Back in 1989, Michael Chang was attempting to do something completely unlikely at the French Open; he was trying to beat the great Ivan Lendl on clay to win his first ever Grand Slam.
Chang was a 17-year-old kid without much fanfare while Lendl was ranked No. 1 in the world, coming in with three French Open titles on his resume already and looking for a fourth. The match went the distance, but cramps started hampering Chang, who decided to use a different tactic to get in the head of Lendl.
He decided to hit a serve underhanded. Down 15-30 on his own serve in the eighth game of the fifth set, Chang went with the strange service approach and it paid off. Lendl never won another game.
That wasn't exactly the approach we've seen in the first week of the U.S. Open, but it has brought back memories of that incredibly Chang moment on clay.
During Jerzy Janowicz's surprising first round exit, the 14th ranked player in the world went underhanded, but for a different reason. The Wimbledon semifinalist decided to take the unusual approach because of an injury that was the main reason he was beaten in straight sets by a guy ranked 247 in the world.

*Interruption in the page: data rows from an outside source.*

Ca3In2Sn4 in C2/m by ML-r2SCAN meta-GGA -> absorption cross section per particle volume (C_abs/V) for a small sphere immersed in water, 400 to 700 nm 11.0 μm²/μm³
monoclinic Mg4InGaCu in Pc, no. 7 by ML-r2SCAN meta-GGA -> absorption cross section per particle volume (C_abs/V) for a small sphere immersed in water, 400 to 700 nm 8.62 μm²/μm³
monoclinic La4BAl in P21/m, no. 11 by ML-r2SCAN meta-GGA -> absorption cross section per particle volume (C_abs/V) for a small sphere immersed in water, 400 to 700 nm 16.4 μm²/μm³
monoclinic Pd3PtSe8 in C2/m, no. 12 by ML-r²SCAN+rVV10 -> absorption cross section per particle volume (C_abs/V) for a small sphere immersed in water, 400 to 700 nm 13.8 μm²/μm³
monoclinic Y2CuSi2 in C2/m, no. 12 by ML-r2SCAN meta-GGA -> absorption cross section per particle volume (C_abs/V) for a small sphere immersed in water, 400 to 700 nm 14.4 μm²/μm³
tetragonal Hf3Mg2Al3Fe3 in P4mm, no. 99 by ML-r2SCAN meta-GGA -> absorption cross section per particle volume (C_abs/V) for a small sphere immersed in water, 400 to 700 nm 11.6 μm²/μm³
orthorhombic CaBi5 in Cmmm, no. 65 by ML-r²SCAN+rVV10 -> absorption cross section per particle volume (C_abs/V) for a small sphere immersed in water, 400 to 700 nm 10.6 μm²/μm³
tetragonal NbPd4In5 in P4/mmm, no. 123 by ML-r2SCAN meta-GGA -> absorption cross section per particle volume (C_abs/V) for a small sphere immersed in water, 400 to 700 nm 20.9 μm²/μm³
tetragonal Ca2Pt6B in P4/mmm, no. 123 by ML-r2SCAN meta-GGA -> absorption cross section per particle volume (C_abs/V) for a small sphere immersed in water, 400 to 700 nm 15.0 μm²/μm³
hexagonal Y2MgIn2C in P6/mmm, no. 191 by ML-r2SCAN meta-GGA -> absorption cross section per particle volume (C_abs/V) for a small sphere immersed in water, 400 to 700 nm 16.9 μm²/μm³
hexagonal VPt3Sn2 in P63/mmc, no. 194 by ML-r2SCAN meta-GGA -> absorption cross section per particle volume (C_abs/V) for a small sphere immersed in water, 400 to 700 nm 13.5 μm²/μm³
Mo2TiNbO in Fmm2 by ML-r2SCAN meta-GGA -> absorption cross section per particle volume (C_abs/V) for a small sphere immersed in water, 400 to 700 nm 10.4 μm²/μm³
orthorhombic Hf16Zr3Cu9Pt4 in Pmm2, no. 25 by ML-r2SCAN meta-GGA -> absorption cross section per particle volume (C_abs/V) for a small sphere immersed in water, 400 to 700 nm 16.8 μm²/μm³
monoclinic YIr4Au8 in C2/m, no. 12 by ML-r2SCAN meta-GGA -> absorption cross section per particle volume (C_abs/V) for a small sphere immersed in water, 400 to 700 nm 14.9 μm²/μm³
tetragonal Hf2AlAu in P4mm, no. 99 by ML-r2SCAN meta-GGA -> absorption cross section per particle volume (C_abs/V) for a small sphere immersed in water, 400 to 700 nm 14.8 μm²/μm³
rhombohedral Ba2In3Ga8Ni2Ir in R-3m, no. 166 by ML-r2SCAN meta-GGA -> absorption cross section per particle volume (C_abs/V) for a small sphere immersed in water, 400 to 700 nm 14.3 μm²/μm³
orthorhombic Zr3Mg2Zn9 in Immm, no. 71 by ML-r2SCAN meta-GGA -> absorption cross section per particle volume (C_abs/V) for a small sphere immersed in water, 400 to 700 nm 16.2 μm²/μm³
orthorhombic Y2Pd2Sn in Immm, no. 71 by ML-r2SCAN meta-GGA -> absorption cross section per particle volume (C_abs/V) for a small sphere immersed in water, 400 to 700 nm 19.9 μm²/μm³
rhombohedral La3Y3Er10ZnGa in R-3m, no. 166 by ML-r2SCAN meta-GGA -> absorption cross section per particle volume (C_abs/V) for a small sphere immersed in water, 400 to 700 nm 18.5 μm²/μm³
orthorhombic TiP2 in Pnma, no. 62 by ML-r2SCAN meta-GGA -> absorption cross section per particle volume (C_abs/V) for a small sphere immersed in water, 400 to 700 nm 7.23 μm²/μm³
Sc2PtCu in Amm2 by ML-r2SCAN meta-GGA -> absorption cross section per particle volume (C_abs/V) for a small sphere immersed in water, 400 to 700 nm 22.1 μm²/μm³
monoclinic Hf14BiPd7Rh8 in C2/c, no. 15 by ML-r2SCAN meta-GGA -> absorption cross section per particle volume (C_abs/V) for a small sphere immersed in water, 400 to 700 nm 15.1 μm²/μm³
tetragonal HfFeCuIn in P4mm, no. 99 by ML-r2SCAN meta-GGA -> absorption cross section per particle volume (C_abs/V) for a small sphere immersed in water, 400 to 700 nm 13.5 μm²/μm³
cubic Y3ZnN in Pm-3m, no. 221 by ML-r2SCAN meta-GGA -> absorption cross section per particle volume (C_abs/V) for a small sphere immersed in water, 400 to 700 nm 15.0 μm²/μm³
rhombohedral Cd4CoCu2Ag in R-3m, no. 166 by ML-r2SCAN meta-GGA -> absorption cross section per particle volume (C_abs/V) for a small sphere immersed in water, 400 to 700 nm 15.6 μm²/μm³
orthorhombic Ca2LaZn2Sn in Amm2, no. 38 by ML-r2SCAN meta-GGA -> absorption cross section per particle volume (C_abs/V) for a small sphere immersed in water, 400 to 700 nm 24.0 μm²/μm³
monoclinic AgSe8Ga2 in C2/m, no. 12 by ML-r2SCAN meta-GGA -> absorption cross section per particle volume (C_abs/V) for a small sphere immersed in water, 400 to 700 nm 10.7 μm²/μm³
tetragonal Zr3MnSn2Ir3Rh3 in I-4m2, no. 119 by ML-r2SCAN meta-GGA -> absorption cross section per particle volume (C_abs/V) for a small sphere immersed in water, 400 to 700 nm 9.7 μm²/μm³
rhombohedral Pd2Au4GaPb in R-3m, no. 166 by ML-r2SCAN meta-GGA -> absorption cross section per particle volume (C_abs/V) for a small sphere immersed in water, 400 to 700 nm 19.3 μm²/μm³
tetragonal Sr4RuCu3 in P4/mmm, no. 123 by ML-r2SCAN meta-GGA -> absorption cross section per particle volume (C_abs/V) for a small sphere immersed in water, 400 to 700 nm 29.9 μm²/μm³
Ag8Pd14PtAu in P-1 by ML-r2SCAN meta-GGA -> absorption cross section per particle volume (C_abs/V) for a small sphere immersed in water, 400 to 700 nm 19.5 μm²/μm³
Ti2Zn4Ni3 in C2/m by ML-r2SCAN meta-GGA -> absorption cross section per particle volume (C_abs/V) for a small sphere immersed in water, 400 to 700 nm 11.3 μm²/μm³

{"formula": "amorphous Mo77Ca23 oxynitride with 39% N", "xc": "ML-r²SCAN with HSE06's shift", "remark": "a learned potential made the glass; this method failed a lab check", "predicted Tauc gap [eV]": 3.18}
{"formula": "amorphous Sc48Ta30Ge22 oxide", "xc": "ML-r²SCAN with HSE06's shift", "remark": "a learned potential made the glass; this method failed a lab check", "predicted Tauc gap [eV]": 5.07}
{"formula": "amorphous As42Si15Ge4Se39", "xc": "ML-r²SCAN with HSE06's shift", "remark": "a learned potential made the glass; this method failed a lab check", "predicted Tauc gap [eV]": 1.48}
{"formula": "amorphous Si60Mg40 oxynitride with 60% N", "xc": "ML-r²SCAN with HSE06's shift", "remark": "a learned potential made the glass; this method failed a lab check", "predicted Tauc gap [eV]": 4.70}
{"formula": "amorphous Sb32As7Ge2Bi59", "xc": "ML-r²SCAN with HSE06's shift", "remark": "a learned potential made the glass; this method failed a lab check", "predicted Tauc gap [eV]": 0.55}
{"formula": "amorphous Al84Mg16 oxide", "xc": "ML-r²SCAN with HSE06's shift", "remark": "a learned potential made the glass; this method failed a lab check", "predicted Tauc gap [eV]": 5.29}
{"formula": "amorphous titanium-germanium-tellurium (19 at.% Ti, 53 at.% Ge and 28 at.% Te)", "xc": "ML-r²SCAN with HSE06's shift", "remark": "a learned potential made the glass; this method failed a lab check", "predicted Tauc gap [eV]": 0.92}
{"formula": "a-Si₁₆.₆Ga₈.₆Sc₇.₆Ge₃.₂O₆₄", "xc": "ML-r²SCAN with HSE06's shift", "remark": "a learned potential made the glass; this method failed a lab check", "predicted Tauc gap [eV]": 5.59}
{"formula": "amorphous antimony-tellurium-selenium (36 at.% Sb, 8 at.% Te and 56 at.% Se)", "xc": "ML-r²SCAN with HSE06's shift", "remark": "a learned potential made the glass; this method failed a lab check", "predicted Tauc gap [eV]": 1.21}
{"formula": "a-Zr₂₄.₅Al₈Ta₃.₈La₁.₉O₃₈.₃N₂₃.₅", "xc": "ML-r²SCAN with HSE06's shift", "remark": "a learned potential made the glass; this method failed a lab check", "predicted Tauc gap [eV]": 3.39}
{"formula": "amorphous Co63Y33Sr4 oxide", "xc": "ML-r²SCAN with HSE06's shift", "remark": "a learned potential made the glass; this method failed a lab check", "predicted Tauc gap [eV]": 3.86}
{"formula": "a-Si₂₁.₂Ta₁₂.₁Sc₃.₃O₃₄.₉N₂₈.₅", "xc": "ML-r²SCAN with HSE06's shift", "remark": "a learned potential made the glass; this method failed a lab check", "predicted Tauc gap [eV]": 3.66}
{"formula": "a-Ta₁₆.₈Y₇.₃Si₇.₆O₆₈.₃", "xc": "ML-r²SCAN with HSE06's shift", "remark": "a learned potential made the glass; this method failed a lab check", "predicted Tauc gap [eV]": 4.99}
{"formula": "a-Si₂₂.₁Sr₁₃Al₃.₁O₆₁.₈", "xc": "ML-r²SCAN with HSE06's shift", "remark": "a learned potential made the glass; this method failed a lab check", "predicted Tauc gap [eV]": 6.22}
{"formula": "amorphous Hf70Al19Si6Ti5 oxide", "xc": "ML-r²SCAN with HSE06's shift", "remark": "a learned potential made the glass; this method failed a lab check", "predicted Tauc gap [eV]": 4.56}
{"formula": "amorphous Ti59Ge29Hf12 oxide", "xc": "ML-r²SCAN with HSE06's shift", "remark": "a learned potential made the glass; this method failed a lab check", "predicted Tauc gap [eV]": 4.24}
{"formula": "amorphous Si51Ti38Sr11 oxide", "xc": "ML-r²SCAN with HSE06's shift", "remark": "a learned potential made the glass; this method failed a lab check", "predicted Tauc gap [eV]": 4.54}
{"formula": "a-Li₅₇.₉Si₄.₄O₃₇.₇", "xc": "ML-r²SCAN with HSE06's shift", "remark": "a learned potential made the glass; this method failed a lab check", "predicted Tauc gap [eV]": 5.15}
{"formula": "amorphous Nb54Te46 oxide", "xc": "ML-r²SCAN with HSE06's shift", "remark": "a learned potential made the glass; this method failed a lab check", "predicted Tauc gap [eV]": 3.69}
{"formula": "a-Na₅₉.₁B₈.₈O₁₀.₆N₂₁.₅", "xc": "ML-r²SCAN with HSE06's shift", "remark": "a learned potential made the glass; this method failed a lab check", "predicted Tauc gap [eV]": 2.35}
{"formula": "a-Zr₁₂.₃Nb₁₁Hf₈.₂O₆₈.₅", "xc": "ML-r²SCAN with HSE06's shift", "remark": "a learned potential made the glass; this method failed a lab check", "predicted Tauc gap [eV]": 4.37}
{"formula": "amorphous Hf79La14Y7 oxynitride with 41% N", "xc": "ML-r²SCAN with HSE06's shift", "remark": "a learned potential made the glass; this method failed a lab check", "predicted Tauc gap [eV]": 3.39}
{"formula": "a-Si₁₇.₁K₁₄.₄Sr₁₀.₈Pb₂.₇O₅₅", "xc": "ML-r²SCAN with HSE06's shift", "remark": "a learned potential made the glass; this method failed a lab check", "predicted Tauc gap [eV]": 4.38}
{"formula": "amorphous germanium-phosphorus (58 at.% Ge and 42 at.% P)", "xc": "ML-r²SCAN with HSE06's shift", "remark": "a learned potential made the glass; this method failed a lab check", "predicted Tauc gap [eV]": 0.67}
{"formula": "amorphous La87Nb13 oxide", "xc": "ML-r²SCAN with HSE06's shift", "remark": "a learned potential made the glass; this method failed a lab check", "predicted Tauc gap [eV]": 4.64}
{"formula": "amorphous lutetium-magnesium-germanium-selenium (61 at.% Lu, 11 at.% Mg, 20 at.% Ge and 8 at.% Se)", "xc": "ML-r²SCAN with HSE06's shift", "remark": "a learned potential made the glass; this method failed a lab check", "predicted Tauc gap [eV]": 2.33}
{"formula": "amorphous Si74Sr21Al5 oxide", "xc": "ML-r²SCAN with HSE06's shift", "remark": "a learned potential made the glass; this method failed a lab check", "predicted Tauc gap [eV]": 6.56}
{"formula": "amorphous aluminum-gallium-arsenic-selenium (51 at.% Al, 17 at.% Ga, 17 at.% As and 15 at.% Se)", "xc": "ML-r²SCAN with HSE06's shift", "remark": "a learned potential made the glass; this method failed a lab check", "predicted Tauc gap [eV]": 1.69}
{"formula": "amorphous As44Ge45Se11", "xc": "ML-r²SCAN with HSE06's shift", "remark": "a learned potential made the glass; this method failed a lab check", "predicted Tauc gap [eV]": 0.52}
{"formula": "amorphous La63Si27Zr10 oxynitride with 12% N", "xc": "ML-r²SCAN with HSE06's shift", "remark": "a learned potential made the glass; this method failed a lab check", "predicted Tauc gap [eV]": 4.26}
{"formula": "a-Hf₂₁.₇Sc₉.₃Al₄.₆O₆₄.₃", "xc": "ML-r²SCAN with HSE06's shift", "remark": "a learned potential made the glass; this method failed a lab check", "predicted Tauc gap [eV]": 5.52}
{"formula": "amorphous Hf47Si31Ni22 oxide", "xc": "ML-r²SCAN with HSE06's shift", "remark": "a learned potential made the glass; this method failed a lab check", "predicted Tauc gap [eV]": 5.19}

Wednesday night's underhanded serve by Michael Llordra was for another reason.
The always entertaining Llodra was facing the defending champion in his first round match, an uphill climb if there ever was one, and while he knew the match was all but Andy Murray's, he decided to have a little fun and try to hit the underhanded serve to throw Murray off.
It worked in the sense of surprise, but Murray was still able to run it down, hit a couple of incredible defensive shots and eventually win the point, but I guess this marks the return of the underhand serve as we know it.